How Trade Challenges Affect the Manufacturing Industry

U.S. manufacturers faced a volatile 2019, and with continued trade negotiations and industry consolidation, might continue the bumpy ride. The Financial Education and Research Foundation talked with Doug Schrock, Crowe IT advisory services leader, about the outlook for the manufacturing sector in the new year.

Financial Executives International: 2019 has been a year filled with trade tensions. From your perspective, how has the manufacturing industry been most affected and why?

Doug Schrock: I have a pretty good feel for what our clients are seeing across the market. We have roughly 2,000 manufacturing and distribution (M&D) clients, including many in the middle market.

I think my most important takeaway in viewing the environment is that it’s proving to be a no-win trade war. Certainly, individual companies might find themselves with some advantage, but across the many different subsectors of manufacturing clients we work with it is having an overall detrimental effect.

I’ll give a couple of examples.

From a supply side, parts that are high cost density – for example, a circuit board that has a high cost within a low volume – are often more prone to be sourced from China due to the relatively lower impact of freight against total cost. These parts are being hit hard with trade tariffs, which is affecting the cost structure in sectors like electronics and automotive.

On the sell side, countries like China have been big consumers of a wide variety of U.S. commodities such as metals or grains. The Chinese demand had grown to historical volumes, but the Chinese now are seeking to buy elsewhere, overall lowering demand on U.S. product. This is a natural result as the buyers in foreign countries are incentivized to find alternative providers that now become viable when U.S. tariffs are considered in their purchase price.
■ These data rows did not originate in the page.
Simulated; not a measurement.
{"formula": "ZnAu2Cl8", "space_group": "C2/c", "property": "relaxed structure and formation energy", "method": {"name": "r²SCAN+rVV10", "program": "our DFT code", "known_error": "On crystals of molecules or chains in our tests, it missed measured formation enthalpies by 0.07 eV per atom and volumes by 3% on average. Its competing phases and elements may have used any of our builds. Put on one zero, their energies agreed within 0.13 meV per atom in nine of ten, but about one magnetic run in fifty ended in another state."}, "notes": ["A learned potential took the relaxation's first steps, and DFT finished it. No distortion of lower symmetry was looked for, except any that an order of spins or orbitals brings, so the crystal may be unstable against one.", "The values with spin–orbit coupling rest on a further run, with no atom moved. All the others leave it out. In our tests on six compounds, our DFT code and VASP differed by 0.01 eV per atom on average in the coupling's effect on the formation energy.", "The hull is built from a list of measured and predicted phases of these elements, in the same method. Most of those were relaxed by a learned potential and then loosely by DFT, which in a few left the potential's cell as it was.", "In our tests the cohesive energies of 22 transition metals missed by 0.4 eV per atom on average, and a compound carries its elements' errors in proportion.", "A label such as Cl1 counts that element's sites, in the structure's order.", "The formation energy is relative to hcp Zn, fcc Au and Cl₂ molecules.", "Our list of phases has no other structure of this formula, so none was compared.", "In our tests on compounds of Rh, Ir, Pd, Pt or Au with oxygen or a halogen, the gap in r²SCAN+rVV10 was typically 30 to 50% narrower than HSE06's, which may itself be too wide."], "structure": {"cell": {"a": 16.625, "b": 7.237, "c": 11.998, "beta": 131.26}, "sites": [["Zn", "4e", 0, 0.2413, 0.25], ["Au", "8f", 0.2392, 0.1018, 0.3591], ["Cl", "8f", 0.0827, 0.2121, 0.1402], ["Cl", "8f", 0.1062, 0.5047, 0.4159], ["Cl", "8f", 0.1384, 0.0134, 0.4214], ["Cl", "8f", 0.1654, 0.3023, 0.7049]], "relaxed_in": "r²SCAN+rVV10", "before_relaxation": {"source": "a guess, made by putting other elements into another crystal's structure, and relaxing or resizing it with learned potentials", "space_group": "C2/c", "cell": {"a": 17.117, "b": 7.653, "c": 12.55, "beta": 132.76}, "sites": [["Zn", "4e", 0, 0.2477, 0.25], ["Au", "8f", 0.2371, 0.1143, 0.3612], ["Cl", "8f", 0.0828, 0.2262, 0.147], ["Cl", "8f", 0.1101, 0.4941, 0.4181], ["Cl", "8f", 0.1361, 0.0272, 0.4141], ["Cl", "8f", 0.1695, 0.2941, 0.6972]]}}, "values": {"formation_energy_eV_per_atom": -0.736, "energy_above_hull_meV_per_atom": 0, "cohesive_energy_eV_per_atom": 2.54, "band_gap_eV": 1.69, "gap_is_direct": true, "least_direct_gap_eV": 1.69, "density_g_per_cm3": 4.55, "volume_Å3_per_atom": 24.66, "magnetic_order": "none", "formation_energy_with_spin_orbit_eV_per_atom": -0.746, "band_gap_with_spin_orbit_eV": 1.64, "least_direct_gap_with_spin_orbit_eV": 1.64, "dimensions_of_bonding": 1, "is_polar": false, "nearest_neighbours_Å": {"Au–Cl": 2.28, "Zn–Cl": 2.45}, "neighbours": {"Zn": "6 Cl (2 at 2.45, 2 at 2.46 and 2 at 2.47 Å) [ZnCl₆ octahedron, angles 79 to 98°]", "Au": "5 Cl (4 at 2.28 to 2.33 and 1 at 3.24 Å) [AuCl₄ square; 1 more Cl at 3.43 Å]", "Cl1": "1 Au at 2.30 Å and 1 Zn at 2.46 Å (Au–Cl–Zn 92°)", "Cl2": "1 Au at 2.31 Å and 1 Zn at 2.47 Å (Au–Cl–Zn 110°)", "Cl3": "1 Au at 2.33 Å and 1 Zn at 2.45 Å (Au–Cl–Zn 91°)", "Cl4": "2 Au at 2.28 and 3.24 Å (112° apart)"}, "shortest_distances_of_other_pairs_Å": {"Zn–Au": 3.42, "Au–Au": 3.81}, "lowest_mixture_of_other_formulas": [{"formula": "AuCl3", "space_group": "P2_1/c", "share_of_atoms": 0.727, "formation_energy_eV_per_atom": -0.454, "structure_is_from": "the Materials Project"}, {"formula": "ZnCl2", "space_group": "P4_2/nmc", "share_of_atoms": 0.273, "formation_energy_eV_per_atom": -1.424, "structure_is_from": "the Materials Project"}], "energy_above_that_mixture_meV_per_atom": -17}, "notes_on_the_results": {"notes": ["Through its 6 Cl, Zn shares edges with 2 Au, and corners with 2 Au. Through its 5 Cl, Au shares an edge with 1 Zn, and corners with 1 Zn and 2 Au (Au–Cl–Au 112°).", "The strongest bonds, judged by their lengths, form chains, and the shortest contact between those is Au–Cl at 3.24 Å.", "No moments survive from a start with parallel spins.", "The band gap is direct, at a point near k = (0.54, 0, −0.09). The valence bands are as high at the zone-boundary point k = (1, 0, 0), to within 0.01 eV. The conduction bands are as low at the zone-boundary point k = (0.5, 0.5, 0), to within 0.01 eV. Here k is in the reciprocal axes of the conventional cell."]}, "run_times": {"relaxation_and_ground_state": ["The learned potential PET-MAD, first guess at the structure, which DFT may not use (22 atoms): 11 s on 4 vCPUs (AMD EPYC).", "Our DFT code, r²SCAN+rVV10 single point (22 atoms, 18 k-points, spin-polarised): 15 s on 16 vCPUs (Intel Xeon).", "Our DFT code, r²SCAN+rVV10 single point (22 atoms, 16 k-points): 9 s on 4 vCPUs (Intel Xeon).", "Our DFT code, r²SCAN+rVV10 relaxation, 2 runs (22 atoms): 14 s (18 k-points, 7 steps) and 24 s (75 k-points, 2 steps) on 16 vCPUs (Intel Xeon).", "Our DFT code, r²SCAN+rVV10 single point with band energies, 3 runs (22 atoms, 24 k-points): from 8 s (bands at 10 k-points) to 22 s (bands at 56 k-points) on 16 vCPUs (Intel Xeon), summing to 50 s.", "Our DFT code, r²SCAN+rVV10+SOC single point with band energies (22 atoms, 16 k-points, bands at 11 k-points): 18 s on 16 vCPUs (Intel Xeon).", "Together these used 34 vCPU-minutes."]}}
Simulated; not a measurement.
{"formula": "CoFe2Se4", "space_group": "Cm", "property": "magnetocrystalline anisotropy and orbital moments", "method": {"name": "r²SCAN with spin–orbit coupling, by second variation with a local stand-in for r²SCAN's exchange–correlation kernel in the spins' response", "program": "dft", "known_error": "On 20 ferromagnetic metals in our tests, given their measured structures and orders, it had the measured easy direction for 15 and the anisotropy constant within a factor of two for 10, but another order can reverse its sign."}, "notes": ["These values belong to the calculated collinear order, which may well not be the real one, and another order would have others.", "Orbital moments are means over a site's atoms, within atomic spheres, in second variation, and positive where parallel to the atom's spin.", "The finest k-mesh has 10,368 points, with 79 empty bands and a smearing of 0.1 eV.", "The anisotropy is for 0 K, and includes the dipolar energy. We haven't tested the orbital moments against measurements.", "The remaining notes are on the crystal's structure and ground state.", "Without a U, r²SCAN can turn an insulating sulfide or selenide with moments into a metal, as r²SCAN did GaV₄S₈ in our tests, though most such metals had no gap in HSE06 either.", "r²SCAN can give a metal moments that are too large, or that the real one lacks, and can choose the wrong order."], "caution": "Some of these results are doubtful; see the notes after them.", "values": {"anisotropy_constant_MJ_per_m3": 0.084, "anisotropy_energy_meV_per_magnetic_atom": 0.022, "easy_axis": "b", "hard_axis": "[0.58 0 1]", "direction_is_clear_of_the_k_point_error": false, "spin_magnetisation_T": 0.1, "orbital_moments_μB": {"spins along b": {"Co": 0.057, "Fe1": 0.064, "Fe2": 0.063, "Se1": -0.004, "Se2": 0.004, "Se3": 0.005, "Se4": 0.003}, "spins along [−0.28 0 1]": {"Co": 0.058, "Fe1": 0.064, "Fe2": 0.059, "Se1": -0.006, "Se2": 0.008, "Se3": 0.004, "Se4": 0.001}}}, "structure": {"cell": {"a": 12.891, "b": 3.554, "c": 6.132, "beta": 116.54}, "sites": [["Co", "2a", 0, 0, 0], ["Fe", "2a", 0.2583, 0, 0.2977], ["Fe", "2a", 0.5161, 0, 0.6043], ["Se", "2a", 0.1447, 0, 0.851], ["Se", "2a", 0.3739, 0, 0.7561], ["Se", "2a", 0.6198, 0, 0.3131], ["Se", "2a", 0.8973, 0, 0.2706]], "relaxed_in": "r²SCAN", "starting_structure": "a calculated one from the Alexandria database"}, "ground_state": {"method": "r²SCAN", "program": "dft", "energy_above_hull_meV_per_atom": 91, "magnetic_order": "ferrimagnetic"}, "notes_on_the_results": {"notes": ["In the calculated order, spins are opposed in all of the Co–Fe1 pairs at 3.00 Å and in all of the Fe1–Fe2 pairs at 3.00 Å. An element's sites are numbered as they come in the structure. The real crystal's pattern can be another.", "Spin–orbit coupling is added to the collinear state by second variation. In r²SCAN the spin moments within atomic spheres are Co 1.28, Fe1 −3.30, Fe2 3.22, Se2 −0.04, Se3 −0.10 μB. The magnetic atoms are taken to be those of Co, Fe1 and Fe2.", "The easiest direction comes out as b. Spins along [−0.28 0 1] cost 0.0221 meV per magnetic atom more, and along [0.58 0 1], the hardest, 0.2203. The barrier between the first two is K = 0.084 MJ/m³, to within about 0.067 from the k-points and their smearing. K is too near its error, so which direction is easier isn't settled.", "In meV per magnetic atom, the energy along [−0.28 0 1] less that along b is made of −0.0018 from spin–orbit coupling in second variation and +0.0238 from the dipolar fields of every atom's moment (without a sample's shape). Half the change in each element's spin–orbit energy is Co −0.0493, Fe +0.0401, Se +0.0096. That splits what two elements cause together equally between them, and would add up to the first part if second order were exact.", "The anisotropy field 2|K|/M would be 2.15 T and the hardness 3.31, but no field, magnetic hardness or energy product is given as a value, since K's sign isn't settled.", "The elements' parts nearly cancel, so second variation may be far off a self-consistent result."]}, "run_times": {"this_property": ["r²SCAN single point with force-theorem magnetic anisotropy, 3 runs (7 atoms, 384 k-points, spin-polarised): from 2.2 min to 12 min (10,368-point k-mesh for the non-self-consistent bands) on 16 vCPUs, summing to 24 min.", "pymatgen, Ewald sums of magnetic dipoles: 2 s on 4 vCPUs (AMD EPYC).", "Together these used 6.5 vCPU-hours."]}}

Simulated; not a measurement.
{"formula": "C16H12FNO3", "space_group": "P-1", "property": "refractive index and optical absorption", "method": {"name": "r²SCAN+rVV10 by independent particles, moved to HSE06's gap, without excitons, local fields, phonons or spin–orbit coupling", "program": "dft", "known_error": "In our tests on three crystals of molecules or rare-gas atoms the refractive index was 6 to 9% too high, partly because their relaxed cells are denser than the measured ones."}, "notes": ["Local fields, which are strong in a molecule or a molecular ion, would lower the index most along its bonds, and can halve the birefringence, though they hardly changed a carbonate's.", "The onsets rest on HSE06's gap, which is too narrow in such crystals, and leave out excitons, which lower a real edge and so take back much of that error, or reverse it. In our two tests, that gap lay 0.3 and 0.4 eV above the measured edge of absorption.", "Coordinates of k are in the reciprocal axes of the conventional cell.", "The remaining notes are on the crystal's structure and ground state.", "In a crystal of molecules, the gap in r²SCAN+rVV10 was typically 35 to 45% narrower than by G₀W₀ in our tests."], "values": {"refractive_index_at_long_wavelengths": 1.78, "electronic_permittivity": 3.16, "refractive_index_at_589_nm": 1.83, "refractive_index_at_589_nm_by_polarisation": {"at 20° from c": 1.73, "at 25° from b": 1.78, "at 29° from a": 1.98}, "birefringence_at_long_wavelengths": 0.218, "birefringence_at_589_nm": 0.249, "abbe_number": 20, "onset_of_direct_absorption_at_1_per_μm_eV": 3.53, "onset_above_band_gap_eV": 0.11, "onset_of_direct_absorption_at_10_per_μm_eV": 4.32, "direct_absorption_at_589_nm_per_μm": 0, "efficiency_of_an_ideal_solar_cell_0.5_μm_thick_by_direct_absorption_percent": 0.6}, "structure": {"cell": {"a": 6.825, "b": 7.613, "c": 12.561, "alpha": 98, "beta": 103.38, "gamma": 95.52}, "sites": [["C", "2i", 0.0111, 0.112, 0.3225], ["C", "2i", 0.0422, 0.8021, 0.0442], ["C", "2i", 0.069, 0.9609, 0.3665], ["C", "2i", 0.0837, 0.7119, 0.9502], ["C", "2i", 0.0753, 0.3924, 0.1292], ["C", "2i", 0.0846, 0.1608, 0.6215], ["C", "2i", 0.1507, 0.2077, 0.9372], ["C", "2i", 0.1916, 0.8604, 0.707], ["C", "2i", 0.2468, 0.3992, 0.5732], ["C", "2i", 0.2738, 0.4028, 0.1153], ["C", "2i", 0.2889, 0.1349, 0.6492], ["C", "2i", 0.3082, 0.3103, 0.0183], ["C", "2i", 0.344, 0.9842, 0.6917], ["C", "2i", 0.4114, 0.2815, 0.6138], ["C", "2i", 0.4038, 0.6145, 0.3007], ["C", "2i", 0.4481, 0.5069, 0.2008], ["H", "2i", 0.0683, 0.6393, 0.4604], ["H", "2i", 0.0414, 0.4652, 0.2018], ["H", "2i", 0.1284, 0.2101, 0.3121], ["H", "2i", 0.1747, 0.1372, 0.8613], ["H", "2i", 0.2278, 0.9448, 0.3948], ["H", "2i", 0.2366, 0.7218, 0.9391], ["H", "2i", 0.2319, 0.7412, 0.7401], ["H", "2i", 0.2967, 0.7075, 0.2742], ["H", "2i", 0.3264, 0.5227, 0.3426], ["H", "2i", 0.4606, 0.3226, 0.0064], ["H", "2i", 0.4586, 0.6955, 0.5079], ["H", "2i", 0.5016, 0.9604, 0.7116], ["O", "2i", 0.2763, 0.5366, 0.5339], ["O", "2i", 0.3766, 0.4961, 0.8071], ["O", "2i", 0.4729, 0.2065, 0.5183], ["N", "2i", 0.0654, 0.3196, 0.5777], ["F", "2i", 0.1979, 0.9017, 0.1218]], "relaxed_in": "r²SCAN+rVV10", "starting_structure": "a measured one from the Crystallography Open Database"}, "ground_state": {"method": "r²SCAN+rVV10", "program": "dft", "energy_above_hull_meV_per_atom": 240, "magnetic_order": "none"}, "notes_on_the_results": {"notes": ["Every transition is moved up by 0.79 eV, which makes the least direct gap 3.51 eV, as in HSE06. The band gap in HSE06 is 3.42 eV, and without phonons nothing is absorbed between the two.", "The transition across r²SCAN+rVV10's least direct gap, at a point near k = (−0.13, 0.29, 0.05), is forbidden or nearly so: its Kane energy 2|p|²/m is under 0.01 eV. The first transition at that point whose mean Kane energy is 1 eV or more lies 0.89 eV higher.", "Some polarisation reaches 1 per μm at 3.51 eV, and at 4.19 eV all of them do, a spread of 0.68 eV. The first polarisation lies at 47° from b and the last at 39° from a, 48° apart. In between, the strongest absorption falls back to 0.31 per μm, at 3.86 eV.", "Up to 11 eV, the mean ε₂, smoothed by 0.1 eV, has peaks of 2.1 at 4.5 eV, 4.3 at 5.4 eV, 3.3 at 6.0 eV and 1.8 at 7.1 eV."]}, "run_times": {"this_property": ["HSE06 single point with band energies (66 atoms, 18 k-points, bands at 7 k-points): 34 s on 32 vCPUs (Intel Xeon).", "r²SCAN+rVV10 single point with independent-particle optics (66 atoms, 32 k-points, 16-point k-mesh for the optics, 261 bands, k·p interpolation between the k-points): 64 s on 16 vCPUs (Intel Xeon).", "r²SCAN+rVV10 single point with independent-particle optics (66 atoms, 32 k-points, 1 k-point for the optics, 91 empty bands): 54 s on 16 vCPUs (Intel Xeon).", "Together these used 50 vCPU-minutes."]}}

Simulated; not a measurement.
{"formula": "Ba2PuTaO6", "space_group": "C2/m", "property": "effective masses", "method": {"name": "r²SCAN without spin–orbit coupling or phonons, as the bare bands' conductivity masses, averaged over each edge's carriers at 300 K", "program": "The DFT code and BoltzTraP2 26.3.1"}, "notes": ["A carrier's mass is the harmonic mean over directions.", "The distance to the next band is the least at one k-point, among the states within 0.1 eV of the edge.", "The masses are averaged over magnetic domains.", "The moments are held in their order, which a real crystal may have lost at 300 K. Another order, even of nearly the same energy, can halve or double a heavy mass.", "Values are capped at 50 mₑ. A heavier mass is only rough, and the interpolation's noise can make it far too light.", "In reality an actinide's 5f bands are much changed by spin–orbit coupling and by correlation, which are left out, so the figures for any edge that is made of them are only a rough guide.", "The remaining notes are on the crystal's structure and ground state.", "A partly filled 5f shell has several states in r²SCAN, and a calculation can end in one that is up to 0.1 eV per atom above the lowest, with another gap and another ranking of the magnetic orders.", "r²SCAN puts the filled 5f levels of plutonium too high and the empty ones too low, so the real gap may be much wider than r²SCAN's, as it was by 1.5 to 2 eV in our tests of three dioxides.", "With spin–orbit coupling a gap in r²SCAN is usually too narrow, so it needn't be nearer the real one than the gap without.", "r²SCAN can choose the wrong magnetic order, or give one to a crystal that really has none."], "caution": "Some of these results are doubtful; see the notes after them.", "structure": {"cell": {"a": 10.438, "b": 6.041, "c": 6.115, "beta": 125.36}, "sites": [["Ba", "4i", 0.2482, 0, 0.7446], ["Pu", "2a", 0, 0, 0], ["Ta", "2d", 0, 0.5, 0.5], ["O", "4i", 0.2691, 0, 0.2105], ["O", "8j", 0.0319, 0.2665, 0.3036]], "relaxed_in": "r²SCAN", "starting_structure": "a calculated one from the Open Quantum Materials Database"}, "values": {"electron_mass_mₑ": 3.8, "electron_masses_by_direction_mₑ": {"along b": 2.9, "at 13° from c": 3.0, "at 13° from the normal to the bc plane": 9.3}, "electron_density_of_states_mass_mₑ": 7.8, "effective_density_of_conduction_states_at_300_K_per_cm3": 5.5e+20, "distance_to_the_next_conduction_band_of_its_spin_eV": 0.0, "hole_mass_mₑ": "over 50", "hole_masses_by_direction_mₑ": {"at 7° from the normal to the ab plane": "over 50", "at 7° from a": "over 50", "along b": "over 50"}, "hole_density_of_states_mass_mₑ": 30, "effective_density_of_valence_states_at_300_K_per_cm3": 4.1e+21, "distance_to_the_next_valence_band_of_its_spin_eV": 0.06}, "ground_state": {"method": "r²SCAN", "program": "dft", "energy_above_hull_meV_per_atom": 0, "magnetic_order": "antiferromagnetic"}, "notes_on_the_results": {"notes": ["Holes: 250 mₑ at 7° from the normal to the ab plane, 350 at 7° from a and 460 along b, with a harmonic mean of 330. Their density-of-states mass, with all bands and valleys, is 30.0 mₑ. At the edge's own wavevector, the next band of its spin lies 0.13 eV lower. Among the states within 0.1 eV of the edge, that vertical distance falls to about 0.06 eV.", "The gap of these bands, 1.18 eV, is well under HSE06's, 2.56, so their edges may be other states than the real ones, or have other shapes.", "The magnetic cell is twice as large as the crystal's primitive cell. That folds the bands, so the next band can be the same one, brought from another wavevector.", "The remaining notes are on the crystal's structure and ground state.", "The ground state's moments on plutonium are the spins alone, without the orbital moments that spin–orbit coupling brings. The real moments on plutonium, and their order, may be quite different, or they may vanish.", "In its magnetic order, a distortion strains the crystal by up to 0.4%, which is averaged out in the structure that is given."], "on_the_method": {"known_error": "We have no test on magnets or on bands as narrow as its electrons' and holes', whose masses depend strongly on the functional, and whose real carriers often hop as small polarons."}}, "run_times": {"this_property": ["r²SCAN single point with band energies, 6 runs (20 atoms, 108 k-points, spin-polarised): from 2.0 min (bands at 1 k-point) to 5.0 min (bands at 320 k-points) on 16 vCPUs (Intel Xeon), summing to 20 min.", "BoltzTraP2, band interpolation and Boltzmann transport (20 atoms, 18 bands, 639 irreducible k-points): 12 s on 4 vCPUs (AMD EPYC).", "Together these used 5.3 vCPU-hours."]}}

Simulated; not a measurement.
{"formula": "Pb4SnTeS4", "space_group": "R3m", "property": "refractive index and optical absorption", "method": {"name": "r²SCAN+rVV10 by independent particles, moved to HSE06's gap, without excitons, local fields, phonons or spin–orbit coupling", "program": "dft", "known_error": "In our test on PbTe, whose gap spin–orbit coupling nearly closes, this method falsely made it a solar cell of 28% efficiency."}, "notes": ["If p, d or f levels of Pb and Te form a band edge, spin–orbit coupling mixes them, which can brighten a weak or forbidden transition, though not one that parity forbids.", "The onsets share the error of HSE06's gap. In our tests on 56 compounds of Tl, Pb or Bi, HSE06 without spin–orbit coupling missed the measured gap by 0.5 eV on average, and was usually too wide.", "Coordinates of k are in the reciprocal axes of the conventional cell.", "The remaining notes are on the crystal's structure and ground state.", "Without spin–orbit coupling, the gap in r²SCAN+rVV10 of a compound of Pb, Bi or Po can be far wider than the real one, as it is in PbTe and Bi₂Te₃.", "With spin–orbit coupling a gap in r²SCAN+rVV10 is usually too narrow, so it needn't be nearer the real one than the gap without."], "caution": "Some of these results are doubtful; see the notes after them.", "values": {"refractive_index_at_long_wavelengths": 4.21, "electronic_permittivity": 17.7, "refractive_index_at_589_nm": 5.22, "refractive_index_at_589_nm_by_polarisation": {"across c": 5.27, "along c": 5.11}, "birefringence_at_long_wavelengths": 0.034, "birefringence_at_589_nm": 0.153, "abbe_number": null, "onset_of_direct_absorption_at_1_per_μm_eV": 0.79, "onset_above_band_gap_eV": 0.16, "onset_of_direct_absorption_at_10_per_μm_eV": 1.6, "direct_absorption_at_589_nm_per_μm": 31, "efficiency_of_an_ideal_solar_cell_0.5_μm_thick_by_direct_absorption_percent": 18.6}, "structure": {"cell": {"a": 4.259, "c": 52.004}, "sites": [["Pb", "3a", 0, 0, 0], ["Pb", "3a", 0, 0, 0.1942], ["Pb", "3a", 0, 0, 0.398], ["Pb", "3a", 0, 0, 0.7962], ["Sn", "3a", 0, 0, 0.5901], ["Te", "3a", 0, 0, 0.2938], ["S", "3a", 0, 0, 0.097], ["S", "3a", 0, 0, 0.4953], ["S", "3a", 0, 0, 0.6988], ["S", "3a", 0, 0, 0.8936]], "relaxed_in": "r²SCAN+rVV10", "starting_structure": "a calculated one from the Materials Project"}, "ground_state": {"method": "r²SCAN+rVV10", "program": "dft", "energy_above_hull_meV_per_atom": 28, "magnetic_order": "none"}, "notes_on_the_results": {"notes": ["Spin–orbit coupling takes much of HSE06's gap, so this spectrum, which lacks it, may be far from the real one.", "Every transition is moved up by 0.20 eV, which makes the least direct gap 0.65 eV, as in HSE06. That is also its band gap, to within 0.02 eV.", "The transition across r²SCAN+rVV10's least direct gap, at the zone-boundary point k = (0.5, 0, 0.5), is weak: its Kane energy 2|p|²/m is 0.93 eV, as a mean over polarisations (1.1 across c and 0.54 along c). The first transition at that point whose mean Kane energy is 1 eV or more lies 1.29 eV higher.", "The polarisations' onsets lie close together: their spread, from where one reaches 1 per μm to where all do, is 0.07 eV.", "Up to 8 eV, the mean ε₂, smoothed by 0.1 eV, has peaks of 32 at 2.8 eV and 3.8 at 7.6 eV.", "Light of 589 nm lies above the direct gap, so the index there is the real part of a complex one, which we haven't tested and which can change fast with the wavelength. The mean index rises by 0.0533 from 656 to 486 nm, for an Abbe number of 78.9, which doesn't count, since the crystal absorbs at or near those wavelengths.", "Sunlight (AM1.5G) offers 61.2 mA/cm² above the band gap of 0.63 eV, of which a film 500 nm thick on a mirror, with no reflection at its front, absorbs 55.9. With only the radiative loss of a perfect absorber with that gap, a film's efficiency would be 18.6%.", "Spin–orbit coupling, which is left out, narrows the least direct gap by 0.43 eV, and may move the onsets by as much. A solar cell's efficiency could be far from this one.", "Spin–orbit coupling may invert these bands, which would make this spectrum's edge false."]}, "run_times": {"this_property": ["HSE06 single point with band energies (10 atoms, 64 k-points, bands at 5 k-points): 37 s on 16 vCPUs (AMD EPYC).", "r²SCAN+rVV10 single point with independent-particle optics (10 atoms, 128 k-points, 105 bands, k·p interpolation between the k-points): 62 s on 4 vCPUs (Intel Xeon).", "r²SCAN+rVV10 single point with independent-particle optics (10 atoms, 128 k-points, 1 k-point for the optics, 14 empty bands): 58 s on 4 vCPUs (Intel Xeon).", "Together these used 18 vCPU-minutes."]}}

The clear bottom line our clients see is that tariffs are paid for through either shrinking company margins or price increases passed on to the consumer – neither a winning position. Our clients are spending energy and focus on dealing with this supply chain step-function cost disruption. Rather than focusing on value-added items like innovation and customer experience, they’re dealing with this self-inflicted speed bump.

FEI: What would you say about middle market manufacturers that don’t necessarily have all of the options that a larger manufacturer has when there is a disruption like the tariffs? Is the middle market being hurt more than the larger manufacturers?

Schrock: Companies do experience widely varying impacts, but size isn’t the major factor. The degree of impact is rather straightforward in that it hits hardest those whose supply chain is most globally exposed.

A small manufacturing organization might have a few facilities in China from which it sources product. These small organizations might have only one or two persons who regularly travel to China to navigate supply chain relationships and sourcing. For such an organization to find an alternative source – say to look to Thailand or Mexico – can be quite challenging and disruptive. The small set of Chinese suppliers affected by trade could be a significant element of the company’s manufacturing supply chain profile.

A large manufacturer is more likely to have a deeply developed Chinese strategic sourcing group. And it will have a number of tax, trade, and supply chain experts. The large company is affected more deeply due to scale, but it has better mechanisms to respond. My clients of all sizes are not indicating this new dynamic is driving more U.S. manufacturing.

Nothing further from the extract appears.